Okay then, as long as you let me dive right in. Thank you very much for your question.
We pointed this out in our presentation. The roadmap is a broad concept, and I also think that it is not very well known on the ground. It is usually done at the national level and it goes directly to the interested organizations, to provincial organizations. It is like there was a national organization with subsidiaries—and that often takes place outside pre-established processes—such as advocacy organizations. We have to ask people what they got. Those organizations often don't even know whether the money came from the roadmap.
Perhaps the roadmap doesn't sell itself very well, though it may do things that take place on the ground. For example, we have talked about translation scholarships in our report. I am very familiar with that because I was the dean of a faculty.
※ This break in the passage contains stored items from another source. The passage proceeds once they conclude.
[r2SCAN+rVV10//rev-vdW-DF2] Ir(CH2CHCH2)(CO)/Ir(111) adsorption system (remark: the same calculation in rev-vdW-DF2 missed its lab check): formation energy (reference phases: Ir(s), CH4(g), H2O(g), H2(g)) = 3.89 eV
[HSE06 on r2SCAN geometries] non-crystalline InGaZnO4 formed by cooling at 270 kelvin per picosecond, O atom (bonded to 2 Ga and 1 Zn; 2.97 Å from the defect) at an O vacancy holding one H (charge +1; as H on metal; the missing O was bonded to 1 Ga and 3 Zn; nearest metals Ga at 1.8 Å, Zn at 2.1 Å, Zn at 2.3 Å, Zn at 2.8 Å and Zn at 2.9 Å) (remark: such values missed their lab check; a learned potential made the glass): NQCC C_Q for ¹⁷O = 4.95 MHz
[r2SCAN-D4//ωB97X-D3(BJ)] gas-phase dissociative ionization e⁻ + Rh(MeCp)(C4H6) → Rh(C4H6) + MeCp⁺ + 2 e⁻, ligand: butadiene (remark: not checked against measurements; a ground state's spin is unsure): 0 K thermochemical threshold energy = 12.20 eV
[rev-vdW-DF2] SiBrN(CH3)2 adsorbed on Si-terminated TiSi(210) (axes b < c < a) (remark: this method missed its lab check): E_form relative to CH4, NH3, SiH4, HBr and H2 gases = -0.82 eV
[r2SCAN+rVV10] amorphous Al2O3 with 7.2 OH per nm², reaction [C2H3O2]* + Mo(CO)6 → [C2H3O2]Mo(CO)5* + CO at a full inhibitor layer of acetic acid (bound by AcOH + OH* → C2H3O2* + H2O; 5.4 per nm²), 1.11 nm² cell (remark: one patch of a glass that a learned potential made; the reference layer relaxed to a lower form; the slab has a lower form): Bader partial charge on the reacting O atom in the transition-state structure = -1.26 e, Bader partial charge on the reacting Mo atom in the transition-state structure = 1.44 e, Bader partial charge on the reacting C atom in the transition-state structure = 1.18 e
[r2SCAN] β-Si3N4, niobium on the silicon site (Nb_Si), μ_tot(q = -1) = 2 μB, μ_tot(q = -2) = 1 μB (remark: from an extrapolated curve; such barriers missed their lab check, and real ones can be far lower): classical h⁺ capture barrier (CCD curve crossing, q_initial = -2) = 2.36 eV
[transition-state theory on r2SCAN+rVV10] pristine Ru(0001), reaction Ru(EtCp)2 → C14H17Ru* + H* (by C-H scission; Ru(EtCp)2 = bis(ethylcyclopentadienyl)ruthenium) at a full inhibitor layer of iodoethane (bound by EtI → C2H4* + I* + ½ H2; 2.5 per nm²), 1.57 nm² supercell, gas pressure 10 Pa (remark: not checked against measurements; the inhibitors move aside, over an unknown barrier; with estimated vibrations): Arrhenius E_a of the reaction from the adsorbed state at 250 °C = 0.99 eV, log10 of the pre-exponential factor for the reaction from the adsorbed state in s⁻¹ at 250 °C = 12.8, log10 of the surface reaction rate constant relative to the adsorbed state, k in s⁻¹, T = 250 °C = 3.3, decadic logarithm of the reverse reaction rate constant, k in s⁻¹, at 250 °C = 9.1, log10 of the reaction probability per surface collision at 250 °C = -6.6
[PBEsol ΔSCF on r2SCAN+rVV10 geometries] α-cristobalite SiO2(101) surface with 4.9 single silanol groups per nm², In atom (in C6H20InN3; bonded to 3 N, and to 2 O of the surface) of reacted In(NMe2)3 (turned into C6H20InN3 (with H2 from the slab, on O)), areal coverage of 0.61 per square nanometer (remark: not checked against measurements; other products may be lower): core-level In 3d5/2 binding-energy shift (relative to In bonded to 3 N in gaseous In(NMe2)3) = 0.49 eV
[rev-vdW-DF2 on r2SCAN+rVV10 geometries] one Mo atom on free-standing pristine monolayer 1H-WSe2, at 2% biaxial tension (remark: the same calculation in r2SCAN+rVV10 missed its lab check): depth of the deepest binding site below the free-atom energy (positive if bound) = 2.80 eV
[RPBE on r2SCAN geometries] Ta2C [P-3m1], ruthenium interstitial migration (remark: not checked against measurements; a lower, disordered structure isn't counted): migration barrier within the (001) plane = 2.34 eV, activation energy for migration in three dimensions = 3.00 eV, dissolution energy of Ru at the rate-limiting saddle point (reference: bulk ruthenium) = 8.56 eV
[r2SCAN] monoclinic (P21/c) Hf0.5Zr0.5O2 with uncompensated vacancies on 1.56% of the O sites, clamped to the polar phase's (001) plane at 0% biaxial strain, in its own lowest orientation, one quasi-random Hf16Zr16O63 cell (remark: not checked against measurements): tr(ε^S)/3 (static, relative) = 18.9, zero-frequency out-of-plane permittivity, strain-clamped, with the long axis along the film normal and an in-plane twofold axis = 15.7, orientationally averaged ε_∞ = 4.90, lowest eigenvalue of the clamped static dielectric tensor = 15.3, intermediate principal static dielectric constant at constant strain = 20.3, largest eigenvalue of the static dielectric tensor at fixed strain = 21.1
[a collision-limit estimate on ωB97M(2)//PBE0-D3(BJ) with Lindemann falloff] gas-phase reaction WO2I2 → WO2I + I (remark: not checked against measurements): decadic logarithm of the maximum rate coefficient in s⁻¹ at 300 °C in 100 Pa of N2 = -13.4
[PBE0-D3(BJ)//ωB97X-D3(BJ)] dissociative ionization of gas-phase OsOF4 by electron impact to give OsF4⁺ + O + 2e⁻ (remark: not checked against measurements; a ground state's spin is unsure): 0 K thermochemical threshold energy = 15.72 eV
[PBE0-D3(BJ)//ωB97X-D3(BJ)] ZrF2(NH2)⁻ formation by electron attachment to gas-phase ZrF3(NH2) with loss of a neutral fluorine atom (remark: not checked against measurements): 0 K thermochemical threshold energy = 6.00 eV
[r2SCAN-D4//PBE0-D3(BJ)] gas-phase reaction SnH3(NEt2) → SnH3(NHEt) + C2H4 (remark: not checked against measurements): 298 K reaction enthalpy = 78.3 kJ mol⁻¹
[RPBE//r2SCAN+rVV10] α-AlF3(01-12) (CN = 5 site), ligand transfer F* + BBr3 → Br* + BFBr2, which hands Br to a top Al atom (originally bonded to 5 F), 1.92 nm² surface cell (remark: r2SCAN+rVV10 missed its lab check on barriers; a lower path may exist): E_a from the adsorbed state = 0.37 eV, apparent activation barrier relative to the separated reactants = 0.64 eV, energy barrier of the back reaction from the adsorbed products = 0.60 eV
[ωB97X-D3(BJ)] transition state (TS) of NH3(g) + cyclo[OSiH2OSiH2OSiH2](g) → NH2SiH2OSiH2OSiH2OH(g), singlet path; second reactant: a molecular model of a siloxane ring of three Si; surface modeled: silica: H···N separation in the bond undergoing cleavage = 1.11 angstrom, Mayer bond order (MBO) of the H–N bond being broken = 0.76, Si···O separation in the bond undergoing cleavage = 2.39 angstrom, Mayer bond order (MBO) of the Si–O bond being broken = 0.28, length of the forming H–O bond = 1.43 angstrom, BO_Mayer(H–O) of the forming bond = 0.23
[scalar-relativistic r2SCAN] an isolated pair of neutral Cl and Co atoms, lowest electronic state found, spin-unrestricted: ⟨S²⟩ at 0.2 Å = 0.00, ⟨S²⟩ at 0.25 Å = 0.00, ⟨S²⟩ at 0.3 Å = 6.01, ⟨S²⟩ at 0.35 Å = 0.00, ⟨S²⟩ at 0.4 Å = 0.00, ⟨S²⟩ at 0.45 Å = 0.00
[r2SCAN] diamond cubic Si [Fd-3m], N on Si's site next to interstitial O, charge 0, C1 symmetry: ⟨d(O–Si)⟩ (defect O, 2 neighbors, 64-site cell, 1 k-point) = 1.629 angstrom, ⟨d(N–Si)⟩ (defect N, 3 neighbors, 64-site cell, 1 k-point) = 1.824 angstrom, total spin magnetic moment = 1 μ_B
[ωB97M-V//PBE0-D3(BJ)] the gas-phase reaction SbH2(vinyl) → SbH + C2H4 (remark: not checked against measurements; the products need a change of spin): one-step enthalpy of the transition state relative to the reactants at 298 K = 148.6 kJ mol⁻¹, one-step activation free energy at 298 K and 1 bar = 150 kJ mol⁻¹, one-step activation free energy at 500 K and 1 bar = 150 kJ mol⁻¹, one-step activation free energy at 700 K and 1 bar = 151 kJ mol⁻¹
[rev-vdW-DF2] the reaction Si(CH3)2(CHCH2)* → Si(CH3)(CHCH2)* + CH3* on Al-terminated θ-CuAl2(001) (remark: not checked against measurements): ΔE_r (each adsorbed species calculated separately) = 0.02 eV
[r2SCAN-D4//PBE0-D3(BJ)] the gas-phase reaction Al(N(CH3)2)2(iPr-amd) → AlH(N(CH3)2)(iPr-amd) + CH3NCH2, iPr-amd: N,N'-diisopropylacetamidinate (remark: not checked against measurements): ΔH_r(T = 298 K) = 170.2 kJ mol⁻¹
[r2SCAN] amorphous In-Ga-Zn oxide (In:Ga:Zn = 1:3:2), O atom (bonded to 2 In and 1 Ga; 3.03 Å from the defect) at an O vacancy (charge 0; the missing O was bonded to 2 In, 1 Ga and 1 Zn; nearest metals In at 1.4 Å, Ga at 1.6 Å, In at 2.5 Å, Zn at 2.6 Å and Ga at 3.7 Å) (remark: such values missed their lab check; a learned potential made the glass): NQCC C_Q for ¹⁷O = 4.29 MHz, EFG tensor asymmetry = 0.62
[HSE06] HfO2 [Pca21], oxygen divacancy (Va_O–Va_O), ground-state structure at each charge state q (remark: the pair may not be bound; a doubtful electronic state; a charge isn't stable at this strain; not checked against measurements): strain-induced shift in formation energy under -2% in-plane biaxial strain on (001), q = +2, E_F = E_VBM = -15 meV
[HSE06] C vacancy near the interface of SiO2 on 4H-SiC(11-20), 0.8 Å into the 4H-SiC from interface 2, at a site bonded to 1 O + 3 Si (remark: one site in one model; a metastable level; the defect moves or rebonds away from this site; this method missed its lab check): +2/+1 trap level above the valence band edge of 4H-SiC = 2.37 eV, ε(+2/+1) relative to the conduction band minimum of 4H-SiC, measured downward = 0.76 eV, ε(+2/+1) − E_VBM, a-SiO2 = 4.48 eV, E_C − E_t (+2/+1, a-SiO2) = 2.99 eV
[HSE06] H in place of O in the a-HfO2 stack between W(110) electrodes, with an added 6.2 O/nm², 1.3 angstrom from the electrode's outer atomic plane at interface no. 1, bonding partners 1 Hf and 2 W, 8.8×10¹³ per square centimetre (remark: one site in one model; only its sign was checked against measurements): change in electron barrier height, ΔΦ_B,n (positive = higher EWF) = -0.08 eV
[scalar-relativistic ωB97M-V] Cu–Cs pair (neutral atoms, isolated), energies in the center-of-mass system, collision at zero impact parameter, lowest state found (remark: not checked against measurements): minimum approach distance at an energy of 1000 eV = 0.642 angstrom, minimum approach distance at an energy of 3000 eV = 0.4588 angstrom
[PBEsol on r2SCAN geometries] Ti [P63/mmc], copper on a lattice site (Cu_Ti) (remark: not checked against measurements): E_sol(Cu) vs. bulk Cu = 0.13 eV
[r2SCAN] ordered Hf0.5Zr0.5O2 [P-1], sulfur on the oxygen site (S_O), ordered alloy, 2i site coordinated by 1 Hf, 2 Zr and 1 O, mean distance 2.20 Å: nearest-neighbor S-O distance (charge state +6) = 1.51 angstrom, S displacement from the ideal lattice site, charge state +6 = 1.38 angstrom, nearest-neighbor S-O distance (charge state +4) = 1.65 angstrom, S displacement from the ideal lattice site, charge state +4 = 1.93 angstrom, nearest-neighbor S-O distance (charge state +2) = 1.72 angstrom, S displacement from the ideal lattice site, charge state +2 = 1.37 angstrom
[r2SCAN with HSE06 band edges] YAG (Y3Al5O12) [Ia-3d], sodium in an interstitial position (Na_i), using elemental reference phases for the atomic chemical potentials (remark: a lower state may be missing; not checked against measurements): midgap formation energy = 2.39 eV, stable charge state q at midgap E_F = 1 e
[DD-PBE0 on r2SCAN geometries] one excess Rb atom in hydrogenated a-SiN at 20 at.% H, defect charge +1, ensemble average over cells (remark: not checked against measurements; the glass is a bond-switching model; the guest binds to a flaw of the glass in some cells; a lower path may be missing): overall barrier to travel 10 Å from the most stable position = 2.54 eV
[r2SCAN with spin–orbit coupling] SrCdGe [Pnma], DFT-r2SCAN optimised structure, b_0 < a_0 < c_0 (remark: its Fermi surface is small, so slight doping could change this greatly): resistivity–mean free path product for transport along a, constant-λ approximation = 228 ×10⁻¹⁶ Ω m², ρλ along the b axis at constant λ = 173 ×10⁻¹⁶ Ω m², ρ₀λ product along c (constant mean free path approximation) = 129 ×10⁻¹⁶ Ω m², constant-mean-free-path ρλ (harmonic mean over the three principal axes) = 167 ×10⁻¹⁶ Ω m²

So I knew that the funding came from the roadmap, just like the $1 million for the digitization of translation programs at the University of Saint-Boniface, but it was sort of a piecemeal approach.
That is why we are saying that, in the next roadmap, it is important to find a way to circulate information and make it as clear as possible for both advocacy organizations and the groups that benefit from it.
We have a problem when a group receives money and they don't know if it comes from the roadmap, as you said. For example, we can see that infrastructure programs were happening everywhere . But we see nothing that says that it comes from the roadmap. So there is certainly work to do to make the roadmap better known as something that makes things happen, that brings about change, we must admit, but that essentially is not very well known.